→ EXERCISE PROMPT: Show all lines from the records below in which the string "temperature" is present.

Saved entries
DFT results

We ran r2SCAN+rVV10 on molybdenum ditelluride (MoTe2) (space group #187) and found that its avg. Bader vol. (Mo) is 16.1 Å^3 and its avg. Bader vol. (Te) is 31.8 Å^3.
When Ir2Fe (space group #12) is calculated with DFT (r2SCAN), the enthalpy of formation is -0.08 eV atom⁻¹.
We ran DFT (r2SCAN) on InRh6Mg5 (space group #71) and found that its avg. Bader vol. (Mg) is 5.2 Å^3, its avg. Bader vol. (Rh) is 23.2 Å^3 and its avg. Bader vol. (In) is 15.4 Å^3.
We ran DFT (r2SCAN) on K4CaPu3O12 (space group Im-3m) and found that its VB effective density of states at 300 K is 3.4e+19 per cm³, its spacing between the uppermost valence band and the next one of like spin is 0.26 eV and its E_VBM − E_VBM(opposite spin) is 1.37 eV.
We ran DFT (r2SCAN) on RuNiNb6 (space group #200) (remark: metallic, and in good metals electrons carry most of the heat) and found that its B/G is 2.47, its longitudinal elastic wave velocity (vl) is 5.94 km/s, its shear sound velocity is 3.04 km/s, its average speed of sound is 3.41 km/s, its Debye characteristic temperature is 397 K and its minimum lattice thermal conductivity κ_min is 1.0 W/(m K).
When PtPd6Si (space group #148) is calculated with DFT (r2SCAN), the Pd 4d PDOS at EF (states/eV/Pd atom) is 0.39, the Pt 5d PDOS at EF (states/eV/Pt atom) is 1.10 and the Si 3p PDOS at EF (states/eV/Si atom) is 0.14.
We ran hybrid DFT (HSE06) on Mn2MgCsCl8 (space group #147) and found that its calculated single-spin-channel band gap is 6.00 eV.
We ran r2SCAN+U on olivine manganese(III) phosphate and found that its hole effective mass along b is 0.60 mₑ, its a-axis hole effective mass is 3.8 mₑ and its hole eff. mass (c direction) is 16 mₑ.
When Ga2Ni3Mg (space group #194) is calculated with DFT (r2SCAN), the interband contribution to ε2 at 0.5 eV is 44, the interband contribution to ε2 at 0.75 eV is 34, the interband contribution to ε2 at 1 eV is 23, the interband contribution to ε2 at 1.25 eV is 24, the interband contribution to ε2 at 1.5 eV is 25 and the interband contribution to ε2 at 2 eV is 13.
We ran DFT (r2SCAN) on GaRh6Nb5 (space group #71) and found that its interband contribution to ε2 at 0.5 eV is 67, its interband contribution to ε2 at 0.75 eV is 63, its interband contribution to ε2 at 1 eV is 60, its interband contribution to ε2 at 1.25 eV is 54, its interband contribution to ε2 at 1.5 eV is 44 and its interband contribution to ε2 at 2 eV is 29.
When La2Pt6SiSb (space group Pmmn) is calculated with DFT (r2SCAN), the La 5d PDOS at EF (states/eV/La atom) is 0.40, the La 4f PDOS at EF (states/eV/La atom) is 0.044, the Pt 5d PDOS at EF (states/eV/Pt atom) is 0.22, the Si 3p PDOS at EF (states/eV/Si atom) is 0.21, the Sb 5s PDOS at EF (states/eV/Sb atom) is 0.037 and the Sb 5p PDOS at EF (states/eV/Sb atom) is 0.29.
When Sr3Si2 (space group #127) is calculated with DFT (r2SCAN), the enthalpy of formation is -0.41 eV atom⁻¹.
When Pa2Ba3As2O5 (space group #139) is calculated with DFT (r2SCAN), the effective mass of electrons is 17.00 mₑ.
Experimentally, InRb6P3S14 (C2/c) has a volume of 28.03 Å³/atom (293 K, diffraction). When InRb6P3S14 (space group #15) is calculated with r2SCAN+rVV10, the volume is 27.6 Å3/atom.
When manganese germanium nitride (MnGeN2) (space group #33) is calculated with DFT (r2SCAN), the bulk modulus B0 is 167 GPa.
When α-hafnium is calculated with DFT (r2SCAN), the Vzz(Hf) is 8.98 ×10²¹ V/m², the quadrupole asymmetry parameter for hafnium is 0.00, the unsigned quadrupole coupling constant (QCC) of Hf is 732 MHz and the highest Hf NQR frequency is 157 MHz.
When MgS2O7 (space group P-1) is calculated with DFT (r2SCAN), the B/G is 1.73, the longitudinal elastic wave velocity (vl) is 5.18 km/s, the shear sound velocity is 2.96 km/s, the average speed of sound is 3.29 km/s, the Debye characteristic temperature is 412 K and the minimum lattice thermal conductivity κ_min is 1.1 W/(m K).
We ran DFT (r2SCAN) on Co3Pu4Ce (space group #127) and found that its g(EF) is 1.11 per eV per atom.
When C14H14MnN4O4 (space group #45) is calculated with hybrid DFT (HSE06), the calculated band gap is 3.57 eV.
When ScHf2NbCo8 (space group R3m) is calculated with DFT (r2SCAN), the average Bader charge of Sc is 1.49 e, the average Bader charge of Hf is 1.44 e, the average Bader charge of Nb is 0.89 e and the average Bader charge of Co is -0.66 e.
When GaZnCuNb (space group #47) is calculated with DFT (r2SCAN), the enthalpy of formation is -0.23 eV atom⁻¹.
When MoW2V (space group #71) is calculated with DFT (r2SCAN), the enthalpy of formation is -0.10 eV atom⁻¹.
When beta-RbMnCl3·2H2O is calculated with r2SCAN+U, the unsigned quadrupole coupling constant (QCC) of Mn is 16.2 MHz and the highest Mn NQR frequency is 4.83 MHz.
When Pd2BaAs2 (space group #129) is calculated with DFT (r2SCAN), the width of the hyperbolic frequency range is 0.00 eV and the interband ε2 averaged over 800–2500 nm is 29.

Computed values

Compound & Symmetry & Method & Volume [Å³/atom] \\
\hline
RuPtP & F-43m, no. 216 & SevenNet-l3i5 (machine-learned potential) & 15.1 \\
---
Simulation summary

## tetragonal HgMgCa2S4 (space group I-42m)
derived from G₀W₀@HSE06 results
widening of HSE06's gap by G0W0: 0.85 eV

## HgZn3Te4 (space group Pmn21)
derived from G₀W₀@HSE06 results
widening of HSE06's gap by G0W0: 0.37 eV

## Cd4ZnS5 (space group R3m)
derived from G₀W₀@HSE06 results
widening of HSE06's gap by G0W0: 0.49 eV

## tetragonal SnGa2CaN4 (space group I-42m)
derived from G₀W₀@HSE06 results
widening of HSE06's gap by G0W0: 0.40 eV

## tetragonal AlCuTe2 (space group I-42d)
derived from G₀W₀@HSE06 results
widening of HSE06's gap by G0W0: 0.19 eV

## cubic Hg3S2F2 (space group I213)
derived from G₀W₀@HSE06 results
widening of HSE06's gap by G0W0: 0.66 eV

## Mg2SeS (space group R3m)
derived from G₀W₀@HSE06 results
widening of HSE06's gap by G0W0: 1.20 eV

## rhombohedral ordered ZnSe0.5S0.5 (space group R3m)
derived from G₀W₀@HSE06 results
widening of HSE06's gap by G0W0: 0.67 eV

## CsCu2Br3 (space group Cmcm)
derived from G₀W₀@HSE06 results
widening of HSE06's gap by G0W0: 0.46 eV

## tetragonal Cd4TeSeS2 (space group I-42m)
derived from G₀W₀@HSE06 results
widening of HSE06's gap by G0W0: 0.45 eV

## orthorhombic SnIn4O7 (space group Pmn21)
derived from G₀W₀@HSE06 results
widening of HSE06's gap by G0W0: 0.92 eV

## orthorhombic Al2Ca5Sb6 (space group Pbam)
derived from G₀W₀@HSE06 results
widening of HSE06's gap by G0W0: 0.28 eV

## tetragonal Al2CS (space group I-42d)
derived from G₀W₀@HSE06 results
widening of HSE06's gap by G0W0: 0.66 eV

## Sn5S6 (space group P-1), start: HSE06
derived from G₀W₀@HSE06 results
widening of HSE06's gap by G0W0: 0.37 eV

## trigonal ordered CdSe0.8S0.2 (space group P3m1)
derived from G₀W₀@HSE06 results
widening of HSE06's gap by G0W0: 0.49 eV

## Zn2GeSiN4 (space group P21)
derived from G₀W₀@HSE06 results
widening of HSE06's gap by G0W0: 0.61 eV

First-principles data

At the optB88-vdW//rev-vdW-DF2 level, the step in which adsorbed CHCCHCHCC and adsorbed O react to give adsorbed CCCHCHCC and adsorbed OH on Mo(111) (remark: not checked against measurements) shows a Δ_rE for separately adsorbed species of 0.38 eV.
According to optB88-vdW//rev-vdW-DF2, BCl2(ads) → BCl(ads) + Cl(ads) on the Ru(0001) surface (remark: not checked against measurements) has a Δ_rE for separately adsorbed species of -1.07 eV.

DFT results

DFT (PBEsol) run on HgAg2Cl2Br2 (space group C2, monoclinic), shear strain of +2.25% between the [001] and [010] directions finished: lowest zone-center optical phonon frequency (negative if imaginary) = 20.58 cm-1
* * *
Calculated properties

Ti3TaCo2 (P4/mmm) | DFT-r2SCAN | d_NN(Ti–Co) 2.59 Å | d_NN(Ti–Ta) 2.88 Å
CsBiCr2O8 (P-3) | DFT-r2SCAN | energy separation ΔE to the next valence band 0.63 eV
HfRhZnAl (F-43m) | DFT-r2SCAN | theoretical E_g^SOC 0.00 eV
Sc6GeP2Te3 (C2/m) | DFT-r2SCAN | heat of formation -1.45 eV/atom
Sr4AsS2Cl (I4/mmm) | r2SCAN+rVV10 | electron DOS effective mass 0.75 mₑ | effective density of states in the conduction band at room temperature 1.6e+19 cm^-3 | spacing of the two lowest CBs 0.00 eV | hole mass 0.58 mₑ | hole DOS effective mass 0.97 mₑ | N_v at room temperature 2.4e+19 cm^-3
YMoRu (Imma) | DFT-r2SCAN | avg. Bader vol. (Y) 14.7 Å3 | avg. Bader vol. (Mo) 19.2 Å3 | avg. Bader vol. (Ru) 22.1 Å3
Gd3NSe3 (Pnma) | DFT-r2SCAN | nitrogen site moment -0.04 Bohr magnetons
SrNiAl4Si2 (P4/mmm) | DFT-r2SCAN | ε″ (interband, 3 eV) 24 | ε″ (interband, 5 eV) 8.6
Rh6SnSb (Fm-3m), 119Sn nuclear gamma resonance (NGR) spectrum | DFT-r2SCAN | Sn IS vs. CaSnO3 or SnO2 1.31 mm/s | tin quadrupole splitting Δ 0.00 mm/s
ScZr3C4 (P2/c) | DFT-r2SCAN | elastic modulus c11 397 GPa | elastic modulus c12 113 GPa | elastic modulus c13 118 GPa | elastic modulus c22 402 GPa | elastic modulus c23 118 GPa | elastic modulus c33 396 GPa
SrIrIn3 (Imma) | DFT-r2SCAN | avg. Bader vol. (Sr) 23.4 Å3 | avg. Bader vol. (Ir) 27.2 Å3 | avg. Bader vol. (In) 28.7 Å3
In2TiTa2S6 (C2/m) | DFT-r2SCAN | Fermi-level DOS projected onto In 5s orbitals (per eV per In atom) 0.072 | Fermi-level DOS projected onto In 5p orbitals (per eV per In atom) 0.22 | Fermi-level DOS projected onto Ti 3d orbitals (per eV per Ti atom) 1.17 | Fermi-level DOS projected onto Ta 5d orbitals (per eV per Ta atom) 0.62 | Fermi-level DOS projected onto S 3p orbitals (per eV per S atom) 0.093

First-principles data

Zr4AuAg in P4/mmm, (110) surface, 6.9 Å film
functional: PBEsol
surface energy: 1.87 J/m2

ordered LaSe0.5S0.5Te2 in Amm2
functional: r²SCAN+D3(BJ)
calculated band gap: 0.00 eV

→ RESPONSE AREA:
We ran DFT (r2SCAN) on RuNiNb6 (space group #200) (remark: metallic, and in good metals electrons carry most of the heat) and found that its B/G is 2.47, its longitudinal elastic wave velocity (vl) is 5.94 km/s, its shear sound velocity is 3.04 km/s, its average speed of sound is 3.41 km/s, its Debye characteristic temperature is 397 K and its minimum lattice thermal conductivity κ_min is 1.0 W/(m K).
When MgS2O7 (space group P-1) is calculated with DFT (r2SCAN), the B/G is 1.73, the longitudinal elastic wave velocity (vl) is 5.18 km/s, the shear sound velocity is 2.96 km/s, the average speed of sound is 3.29 km/s, the Debye characteristic temperature is 412 K and the minimum lattice thermal conductivity κ_min is 1.1 W/(m K).
Sr4AsS2Cl (I4/mmm) | r2SCAN+rVV10 | electron DOS effective mass 0.75 mₑ | effective density of states in the conduction band at room temperature 1.6e+19 cm^-3 | spacing of the two lowest CBs 0.00 eV | hole mass 0.58 mₑ | hole DOS effective mass 0.97 mₑ | N_v at room temperature 2.4e+19 cm^-3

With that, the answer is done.